Work item
Exact reproduction is required for all entries.
____________________
Relaxed structures: CoPtCu2

In CoPtCu2, one Pt atom in 8 was replaced by Al, Pd or Ir. All runs used one cell of 32 atoms, in which the atoms and the lattice relaxed.

CoPtCu2 (P4mm), spin-polarized, relaxed in r2SCAN:
{"group": "P4mm", "cell": {"a": 2.677, "c": 6.941}, "sites": [["Co", "1b", 0.5, 0.5, 0.2386], ["Cu", "1a", 0, 0, 0.9981], ["Cu", "1b", 0.5, 0.5, 0.7653], ["Pt", "1a", 0, 0, 0.4979]]}

Al substituting for Pt in CoPtCu2 (P4mm), 1 in 8, spin-polarized, relaxed in r2SCAN:
{"group": "I4mm", "cell": {"a": 7.469, "c": 14.224}, "sites": [["Al", "2a", 0, 0, 0.2478], ["Co", "8d", 0, 0.2474, 0.3827], ["Co", "8d", 0, 0.2484, 0.8789], ["Cu", "2a", 0, 0, 0.0004], ["Cu", "2a", 0, 0, 0.5031], ["Cu", "4b", 0, 0.5, 0.4988], ["Cu", "8c", 0.2492, 0.2492, 0.0011], ["Cu", "8d", 0, 0.2518, 0.6187], ["Cu", "8d", 0, 0.2518, 0.1169], ["Pt", "2a", 0, 0, 0.7491], ["Pt", "4b", 0, 0.5, 0.2537], ["Pt", "8c", 0.2418, 0.2418, 0.2503]]}

Al substituting for Pt in CoPtCu2 (P4mm), 1 in 8, spin-polarized, relaxed in PBEsol:
{"group": "I4mm", "cell": {"a": 7.445, "c": 13.968}, "sites": [["Al", "2a", 0, 0, 0.2511], ["Co", "8d", 0, 0.2466, 0.8791], ["Co", "8d", 0, 0.2467, 0.3823], ["Cu", "2a", 0, 0, 0.5013], ["Cu", "2a", 0, 0, 0.9995], ["Cu", "4b", 0, 0.5, 0.4969], ["Cu", "8c", 0.249, 0.249, 0.9991], ["Cu", "8d", 0, 0.2515, 0.1172], ["Cu", "8d", 0, 0.2521, 0.6182], ["Pt", "2a", 0, 0, 0.7502], ["Pt", "4b", 0, 0.5, 0.2551], ["Pt", "8c", 0.2433, 0.2433, 0.2527]]}

Pd substituting for Pt in CoPtCu2 (P4mm), 1 in 8, spin-polarized, relaxed in r2SCAN:
{"group": "I4mm", "cell": {"a": 7.556, "c": 13.93}, "sites": [["Co", "8d", 0, 0.2504, 0.8806], ["Co", "8d", 0, 0.2506, 0.3806], ["Cu", "2a", 0, 0, 0.0013], ["Cu", "2a", 0, 0, 0.5004], ["Cu", "4b", 0, 0.5, 0.0011], ["Cu", "8c", 0.2499, 0.2499, 0.5009], ["Cu", "8d", 0, 0.2497, 0.6176], ["Cu", "8d", 0, 0.2505, 0.1174], ["Pd", "2a", 0, 0, 0.2497], ["Pt", "2a", 0, 0, 0.7513], ["Pt", "4b", 0, 0.5, 0.251], ["Pt", "8c", 0.2493, 0.2493, 0.2511]]}

Pd substituting for Pt in CoPtCu2 (P4mm), 1 in 8, spin-polarized, relaxed in PBEsol:
{"group": "I4mm", "cell": {"a": 7.524, "c": 13.724}, "sites": [["Co", "8d", 0, 0.248, 0.3805], ["Co", "8d", 0, 0.2484, 0.8806], ["Cu", "2a", 0, 0, 0.0008], ["Cu", "2a", 0, 0, 0.4999], ["Cu", "4b", 0, 0.5, 0.4981], ["Cu", "8c", 0.2499, 0.2499, 0.9993], ["Cu", "8d", 0, 0.251, 0.6173], ["Cu", "8d", 0, 0.2516, 0.1174], ["Pd", "2a", 0, 0, 0.2506], ["Pt", "2a", 0, 0, 0.7519], ["Pt", "4b", 0, 0.5, 0.2541], ["Pt", "8c", 0.2495, 0.2495, 0.253]]}

Ir substituting for Pt in CoPtCu2 (P4mm), 1 in 8, spin-polarized, relaxed in r2SCAN:
{"group": "I4mm", "cell": {"a": 7.595, "c": 13.779}, "sites": [["Co", "8d", 0, 0.2458, 0.8797], ["Co", "8d", 0, 0.2463, 0.3807], ["Cu", "2a", 0, 0, 0.0017], ["Cu", "2a", 0, 0, 0.5022], ["Cu", "4b", 0, 0.5, 0.4988], ["Cu", "8c", 0.2486, 0.2486, 0.0012], ["Cu", "8d", 0, 0.2487, 0.1183], ["Cu", "8d", 0, 0.2523, 0.6165], ["Ir", "2a", 0, 0, 0.2573], ["Pt", "2a", 0, 0, 0.7478], ["Pt", "4b", 0, 0.5, 0.253], ["Pt", "8c", 0.2493, 0.2493, 0.2504]]}

Ir substituting for Pt in CoPtCu2 (P4mm), 1 in 8, spin-polarized, relaxed in PBEsol:
{"group": "I4mm", "cell": {"a": 7.532, "c": 13.684}, "sites": [["Co", "8d", 0, 0.2477, 0.3802], ["Co", "8d", 0, 0.2486, 0.8802], ["Cu", "2a", 0, 0, 0.5001], ["Cu", "2a", 0, 0, 0.9992], ["Cu", "4b", 0, 0.5, 0.4988], ["Cu", "8c", 0.2499, 0.2499, 0.9992], ["Cu", "8d", 0, 0.2482, 0.1176], ["Cu", "8d", 0, 0.2508, 0.6173], ["Ir", "2a", 0, 0, 0.256], ["Pt", "2a", 0, 0, 0.752], ["Pt", "4b", 0, 0.5, 0.2533], ["Pt", "8c", 0.249, 0.249, 0.2527]]}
____________________
Output for this task
Relaxed structures: CoPtCu2

In CoPtCu2, one Pt atom in 8 was replaced by Al, Pd or Ir. All runs used one cell of 32 atoms, in which the atoms and the lattice relaxed.

CoPtCu2 (P4mm), spin-polarized, relaxed in r2SCAN:
{"group": "P4mm", "cell": {"a": 2.677, "c": 6.941}, "sites": [["Co", "1b", 0.5, 0.5, 0.2386], ["Cu", "1a", 0, 0, 0.9981], ["Cu", "1b", 0.5, 0.5, 0.7653], ["Pt", "1a", 0, 0, 0.4979]]}

Al substituting for Pt in CoPtCu2 (P4mm), 1 in 8, spin-polarized, relaxed in r2SCAN:
{"group": "I4mm", "cell": {"a": 7.469, "c": 14.224}, "sites": [["Al", "2a", 0, 0, 0.2478], ["Co", "8d", 0, 0.2474, 0.3827], ["Co", "8d", 0, 0.2484, 0.8789], ["Cu", "2a", 0, 0, 0.0004], ["Cu", "2a", 0, 0, 0.5031], ["Cu", "4b", 0, 0.5, 0.4988], ["Cu", "8c", 0.2492, 0.2492, 0.0011], ["Cu", "8d", 0, 0.2518, 0.6187], ["Cu", "8d", 0, 0.2518, 0.1169], ["Pt", "2a", 0, 0, 0.7491], ["Pt", "4b", 0, 0.5, 0.2537], ["Pt", "8c", 0.2418, 0.2418, 0.2503]]}

Al substituting for Pt in CoPtCu2 (P4mm), 1 in 8, spin-polarized, relaxed in PBEsol:
{"group": "I4mm", "cell": {"a": 7.445, "c": 13.968}, "sites": [["Al", "2a", 0, 0, 0.2511], ["Co", "8d", 0, 0.2466, 0.8791], ["Co", "8d", 0, 0.2467, 0.3823], ["Cu", "2a", 0, 0, 0.5013], ["Cu", "2a", 0, 0, 0.9995], ["Cu", "4b", 0, 0.5, 0.4969], ["Cu", "8c", 0.249, 0.249, 0.9991], ["Cu", "8d", 0, 0.2515, 0.1172], ["Cu", "8d", 0, 0.2521, 0.6182], ["Pt", "2a", 0, 0, 0.7502], ["Pt", "4b", 0, 0.5, 0.2551], ["Pt", "8c", 0.2433, 0.2433, 0.2527]]}

Pd substituting for Pt in CoPtCu2 (P4mm), 1 in 8, spin-polarized, relaxed in r2SCAN:
{"group": "I4mm", "cell": {"a": 7.556, "c": 13.93}, "sites": [["Co", "8d", 0, 0.2504, 0.8806], ["Co", "8d", 0, 0.2506, 0.3806], ["Cu", "2a", 0, 0, 0.0013], ["Cu", "2a", 0, 0, 0.5004], ["Cu", "4b", 0, 0.5, 0.0011], ["Cu", "8c", 0.2499, 0.2499, 0.5009], ["Cu", "8d", 0, 0.2497, 0.6176], ["Cu", "8d", 0, 0.2505, 0.1174], ["Pd", "2a", 0, 0, 0.2497], ["Pt", "2a", 0, 0, 0.7513], ["Pt", "4b", 0, 0.5, 0.251], ["Pt", "8c", 0.2493, 0.2493, 0.2511]]}

Pd substituting for Pt in CoPtCu2 (P4mm), 1 in 8, spin-polarized, relaxed in PBEsol:
{"group": "I4mm", "cell": {"a": 7.524, "c": 13.724}, "sites": [["Co", "8d", 0, 0.248, 0.3805], ["Co", "8d", 0, 0.2484, 0.8806], ["Cu", "2a", 0, 0, 0.0008], ["Cu", "2a", 0, 0, 0.4999], ["Cu", "4b", 0, 0.5, 0.4981], ["Cu", "8c", 0.2499, 0.2499, 0.9993], ["Cu", "8d", 0, 0.251, 0.6173], ["Cu", "8d", 0, 0.2516, 0.1174], ["Pd", "2a", 0, 0, 0.2506], ["Pt", "2a", 0, 0, 0.7519], ["Pt", "4b", 0, 0.5, 0.2541], ["Pt", "8c", 0.2495, 0.2495, 0.253]]}

Ir substituting for Pt in CoPtCu2 (P4mm), 1 in 8, spin-polarized, relaxed in r2SCAN:
{"group": "I4mm", "cell": {"a": 7.595, "c": 13.779}, "sites": [["Co", "8d", 0, 0.2458, 0.8797], ["Co", "8d", 0, 0.2463, 0.3807], ["Cu", "2a", 0, 0, 0.0017], ["Cu", "2a", 0, 0, 0.5022], ["Cu", "4b", 0, 0.5, 0.4988], ["Cu", "8c", 0.2486, 0.2486, 0.0012], ["Cu", "8d", 0, 0.2487, 0.1183], ["Cu", "8d", 0, 0.2523, 0.6165], ["Ir", "2a", 0, 0, 0.2573], ["Pt", "2a", 0, 0, 0.7478], ["Pt", "4b", 0, 0.5, 0.253], ["Pt", "8c", 0.2493, 0.2493, 0.2504]]}

Ir substituting for Pt in CoPtCu2 (P4mm), 1 in 8, spin-polarized, relaxed in PBEsol:
{"group": "I4mm", "cell": {"a": 7.532, "c": 13.684}, "sites": [["Co", "8d", 0, 0.2477, 0.3802], ["Co", "8d", 0, 0.2486, 0.8802], ["Cu", "2a", 0, 0, 0.5001], ["Cu", "2a", 0, 0, 0.9992], ["Cu", "4b", 0, 0.5, 0.4988], ["Cu", "8c", 0.2499, 0.2499, 0.9992], ["Cu", "8d", 0, 0.2482, 0.1176], ["Cu", "8d", 0, 0.2508, 0.6173], ["Ir", "2a", 0, 0, 0.256], ["Pt", "2a", 0, 0, 0.752], ["Pt", "4b", 0, 0.5, 0.2533], ["Pt", "8c", 0.249, 0.249, 0.2527]]}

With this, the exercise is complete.